## GIVEN TEXT
*** Block opens ***

Patchwork xen_disk: implement BLKIF_OP_FLUSH_DISKCACHE, remove BLKIF_OP_WRITE_BARRIER

login
register
mail settings
Submitter Stefano Stabellini
Date April 16, 2012, 5:05 p.m.
Message ID <1334595957-12552-1-git-send-email-stefano.stabellini@eu.citrix.com>
Download mbox | patch
Permalink /patch/152951/
State New
Headers show

Comments

Stefano Stabellini - April 16, 2012, 5:05 p.m.
Signed-off-by: Stefano Stabellini <stefano.stabellini@eu.citrix.com>
---
 hw/xen_disk.c |    8 ++++----
 1 files changed, 4 insertions(+), 4 deletions(-)
Konrad Rzeszutek Wilk - April 16, 2012, 5:10 p.m.
On Mon, Apr 16, 2012 at 06:05:57PM +0100, Stefano Stabellini wrote:
> Signed-off-by: Stefano Stabellini <stefano.stabellini@eu.citrix.com>

Reviewed-by: Konrad Rzeszutek Wilk <konrad.wilk@oracle.com>
> ---
>  hw/xen_disk.c |    8 ++++----
>  1 files changed, 4 insertions(+), 4 deletions(-)

*** Block closes ***

## PROMPT
According to the xen_disk patch page, who is listed on the "Reviewed-by" line?

## MATERIAL SHOWN
*** Block opens ***

Relaxed surfaces of DyScS3 (Pnma)

Miller indices refer to the conventional cell with roughly a = 7.0 Å, b = 9.5 Å, c = 6.4 Å. A slab's termination, or an adsorbate's site, needn't be the most stable one. Unless it was free, the lattice is the bulk crystal's, which may come from another functional.

A (121) slab (16 Dy, 48 S and 16 Sc atoms), relaxed in r2SCAN with the first 30 atoms held:
80
Lattice="9.4637 0 0 -0.8891 13.3876 0 0 0 28.0807" pbc="T T F"
Dy 7.419 0.563 11.894
Dy 2.337 0.292 12.167
Sc 0.445 3.441 12.367
Sc 5.176 3.441 12.367
S 7.12 9.194 12.358
Sc 0 10.135 12.367
Sc 4.732 10.135 12.367
S 2.344 11.077 12.376
Dy 8.016 6.59 12.567
Dy 2.933 6.319 12.84
S 2.833 3.459 13.308
S 5.547 5.77 13.395
S 0.878 8.026 13.537
S 0.011 1.276 13.593
S 5.602 12.144 13.717
S 9.038 4.81 14.364
S 6.054 2.291 14.487
S 4.299 8.929 14.544
S -0.371 11.185 14.686
S 3.233 0.108 14.772
Dy 2.243 10.636 15.24
Dy 6.624 10.365 15.514
Sc 0.889 0.126 15.714
Sc 5.621 0.126 15.714
S 2.833 5.878 15.705
Sc 0.445 6.82 15.714
Sc 5.176 6.82 15.714
S 7.52 7.761 15.723
Dy 3.728 3.275 15.913
Dy 8.11 3.004 16.187
S 8.063 11.443 7.637
S 4.592 2.583 7.811
S -0.252 4.378 7.938
S 2.482 6.454 7.959
S 4.868 9.153 7.981
Dy 2.393 3.891 8.794
S 1.983 12.646 8.876
Sc 5.052 0.474 9.038
Dy 6.837 3.763 8.982
Sc 0.195 6.6 8.989
Sc -0.563 13.187 8.958
S 7.507 1.092 9.102
Sc 4.607 7.04 9.142
Dy 7.124 9.863 9.417
Dy 2.848 10.19 9.474
S 7.156 6.749 9.631
S 0.352 9.05 9.93
S 5.147 11.569 10.3
S 1.249 2.016 10.358
S 4.378 4.778 10.37
S 3.734 8.197 11.11
S 0.897 5.602 11.151
S 8.589 12.222 11.208
S 4.778 1.165 11.388
S 7.532 3.481 11.525
S 7.997 0.086 16.555
S 1.287 2.402 16.692
S 6.051 4.733 16.873
S 4.28 11.353 16.93
S 1.443 8.758 16.971
S 4.816 1.551 17.723
S 0.798 12.177 17.711
S 0.029 5.386 17.781
S 4.825 7.905 18.151
S 7.485 10.206 18.45
Dy 2.328 6.765 18.607
Dy 7.516 7.092 18.663
Sc 0.57 9.915 18.939
S 8.022 2.475 18.979
Sc 1.014 3.093 19.043
Sc 5.739 3.768 19.122
Sc 4.982 10.355 19.092
Dy 7.803 13.192 19.099
S 3.193 4.309 19.205
Dy 2.783 13.064 19.287
S 0.308 7.802 20.1
S 2.694 10.501 20.122
S 5.428 12.577 20.143
S 1.473 0.984 20.269
S 6.577 5.512 20.444

A (121) slab (16 Dy, 48 S and 16 Sc atoms), relaxed in r2SCAN:
80
Lattice="9.4637 0 0 -0.8891 13.3876 0 0 0 29.3733" pbc="T T F"
S 0.807 1.846 7.791
S 0.834 5.804 8.505
S -0.664 12.215 8.494
S 5.056 1.066 8.556
S 7.508 3.713 8.8
Dy 7.917 0.806 9.024
Dy 2.447 0.367 9.337
S 7.117 9.014 9.388
Sc 0.467 3.524 9.455
S 2.442 10.938 9.554
Sc 5.284 3.226 9.7
Sc -0.142 10.251 9.736
Sc 4.898 10.264 9.768
Dy 8.036 6.44 9.934
S 2.857 3.326 10.507
S 5.314 5.83 10.455
Dy 2.602 6.064 10.453
S 5.781 12.188 10.906
S 0.899 8.138 10.953
S -0.054 1.482 11.105
S -0.226 4.889 11.731
S 4.396 8.96 11.735
S 6.023 2.3 11.855
S 3.227 0.017 12.007
S -0.372 11.181 12.03
Dy 2.254 10.554 12.423
Sc 5.204 6.776 12.932
Dy 6.636 10.406 12.878
Sc 0.913 0.141 13.011
Sc 5.605 0.085 12.966
S 7.494 7.776 13.038
S 2.826 5.884 13.14
Sc 0.409 6.916 13.115
Dy 3.718 3.255 13.201
Dy 8.21 2.983 13.396
S 7.995 0.093 13.935
S 6.08 4.689 14.1
S 1.298 2.428 14.15
S 4.296 11.303 14.17
S 1.353 8.888 14.416
S 4.712 1.436 14.957
S 4.767 7.896 15.223
S 0.88 12.409 15.203
S -0.015 5.635 15.273
S 7.534 10.231 15.439
Dy 7.319 7.341 15.977
S 3.24 4.44 16.233
Dy 2.347 7.07 16.172
S 8.035 2.548 16.336
Sc 5.657 3.408 16.258
Sc 0.862 3.549 16.441
Sc 0.46 10.24 16.407
Sc 5.153 10.183 16.362
Dy 8.004 13.306 16.495
Dy 2.922 13.158 16.95
S 5.549 12.531 17.343
S 2.839 10.307 17.367
S 0.043 8.024 17.519
S 1.669 1.364 17.639
S 6.291 5.435 17.643
S 6.12 8.842 18.269
S 5.166 2.186 18.42
S -0.605 11.523 18.467
Dy 3.463 4.26 18.92
S 0.751 4.494 18.918
S 3.208 6.998 18.866
Dy 7.493 3.884 19.44
Sc 1.168 0.061 19.605
Sc 6.207 0.073 19.638
Sc 0.782 7.098 19.673
S 2.734 12.774 19.82
Sc 5.599 6.8 19.918
S 8.412 1.31 19.986
Dy 3.618 9.957 20.037
Dy 7.612 9.518 20.349
S 8.021 6.611 20.573
S 1.009 9.258 20.817
S 5.232 4.52 20.868
S 5.841 11.497 20.879
S 5.259 8.478 21.582

A (101) slab (12 Dy, 36 S and 12 Sc atoms), relaxed in r2SCAN:
60
Lattice="9.4637 0 0 0 9.5109 0 0 0 29.5517" pbc="T T F"
S 0.741 0.711 7.691
S 0.741 4.044 7.691
Dy 8.182 2.378 8.365
Dy 2.494 2.378 8.773
S 5.303 2.378 8.751
S 7.488 5.291 9.397
S 7.488 8.975 9.397
S 1.337 7.133 9.625
Sc 0.433 4.895 9.984
Sc 0.433 9.371 9.984
Sc 5.275 0.072 10.153
Sc 5.275 4.684 10.153
S 9.307 2.378 10.662
S 2.875 0.576 10.783
S 2.875 4.18 10.783
S 4.819 7.133 10.793
Dy 7.469 7.133 11.655
Dy 2.324 7.133 12.096
S 6.044 0.73 12.39
S 6.044 4.026 12.39
S 9.455 5.413 12.473
S 9.455 8.854 12.473
Dy 3.691 2.378 12.772
Dy 8.162 2.378 13.126
S 1.27 2.378 13.919
S 3.244 5.427 14.112
S 3.244 8.84 14.112
S 6.484 7.133 14.259
Sc 0.889 0 14.776
Sc 5.621 0 14.776
Sc 0.889 4.755 14.776
Sc 5.621 4.755 14.776
S 4.757 2.378 15.293
S 7.998 0.671 15.44
S 7.998 4.084 15.44
S 0.508 7.133 15.633
Dy 3.079 7.133 16.426
Dy 7.551 7.133 16.78
S 1.787 0.657 17.078
S 1.787 4.098 17.078
S 5.198 5.485 17.162
S 5.198 8.781 17.162
Dy 8.918 2.378 17.456
Dy 3.773 2.378 17.897
S 6.423 2.378 18.759
S 8.366 5.331 18.769
S 8.366 8.935 18.769
S 1.935 7.133 18.89
Sc 5.967 4.827 19.399
Sc 5.967 9.439 19.399
Sc 1.345 0.14 19.568
Sc 1.345 4.616 19.568
S 0.441 2.378 19.927
S 3.754 0.535 20.155
S 3.754 4.22 20.155
S 5.938 7.133 20.8
Dy 8.748 7.133 20.779
Dy 3.06 7.133 21.187
S 1.037 5.467 21.861
S 1.037 8.8 21.861

A (100) slab (8 Dy, 24 S and 8 Sc atoms), relaxed in r2SCAN:
40
Lattice="6.3698 0 0 0 9.5109 0 0 0 28.422" pbc="T T F"
S 2.292 4.975 7.868
S 2.292 9.291 7.868
S 5.512 7.133 8.346
Dy 2.942 2.378 8.733
S 0.385 2.378 9.019
Sc 0.134 4.951 9.019
Sc 0.134 9.316 9.019
Dy 3.076 7.133 9.476
S 4.372 0.632 10.314
S 4.372 4.124 10.314
S 1.131 5.467 11.194
S 1.131 8.8 11.194
Dy 6.054 2.378 11.752
S 4.138 7.133 12.056
Sc 3.209 4.793 12.446
Sc 3.209 9.473 12.446
S 2.257 2.378 12.691
Dy 0.222 7.133 13.218
S 5.238 0.678 13.769
S 5.238 4.078 13.769
S 2.054 5.433 14.653
S 2.054 8.833 14.653
Dy 3.407 2.378 15.204
S 5.442 7.133 15.731
Sc 0.024 0.038 15.976
Sc 0.024 4.718 15.976
S 0.953 2.378 16.366
Dy 2.869 7.133 16.67
S 4.316 0.711 17.228
S 4.316 4.044 17.228
S 1.187 5.387 18.108
S 1.187 8.879 18.108
Dy 6.261 2.378 18.946
Sc 3.319 0.195 19.403
Sc 3.319 4.56 19.403
S 3.57 7.133 19.403
Dy 6.127 7.133 19.689
S 2.327 2.378 20.076
S 5.477 0.22 20.554
S 5.477 4.535 20.554

A (001) slab (8 Dy, 24 S and 8 Sc atoms), relaxed in r2SCAN:
40
Lattice="6.9991 0 0 0 9.5109 0 0 0 27.1389" pbc="T T F"
S 5.939 0.263 7.736
S 5.939 4.492 7.736
S 3.748 7.133 7.959
Dy 0.249 2.378 8.68
Sc 3.735 4.795 8.789
Sc 3.735 9.471 8.789
Dy 6.264 7.133 9.024
S 2.971 2.378 9.214
S 1.338 5.421 9.922
S 1.338 8.845 9.922
S 4.769 5.403 10.928
S 4.769 8.863 10.928
S 6.591 2.378 11.156
Dy 2.757 7.133 11.642
Sc 0.029 4.796 11.982
Sc 0.029 9.47 11.982
Dy 4.118 2.378 12.192
S 0.335 7.133 12.932
S 2.167 0.708 13.12
S 2.167 4.047 13.12
S 5.667 0.708 14.019
S 5.667 4.047 14.019
S 3.835 7.133 14.207
Dy 0.619 2.378 14.947
Sc 3.528 4.796 15.157
Sc 3.528 9.47 15.157
Dy 6.256 7.133 15.497
S 3.092 2.378 15.983
S 1.27 5.403 16.211
S 1.27 8.863 16.211
S 4.838 5.421 17.217
S 4.838 8.845 17.217
S 6.471 2.378 17.925
Dy 2.765 7.133 18.115
Sc 0.236 4.795 18.35
Sc 0.236 9.471 18.35
Dy 3.748 2.378 18.459
S 0.248 7.133 19.18
S 2.44 0.263 19.403
S 2.44 4.492 19.403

*** Block closes ***

## RESULT OF THE TASK
Konrad Rzeszutek Wilk <konrad.wilk@oracle.com>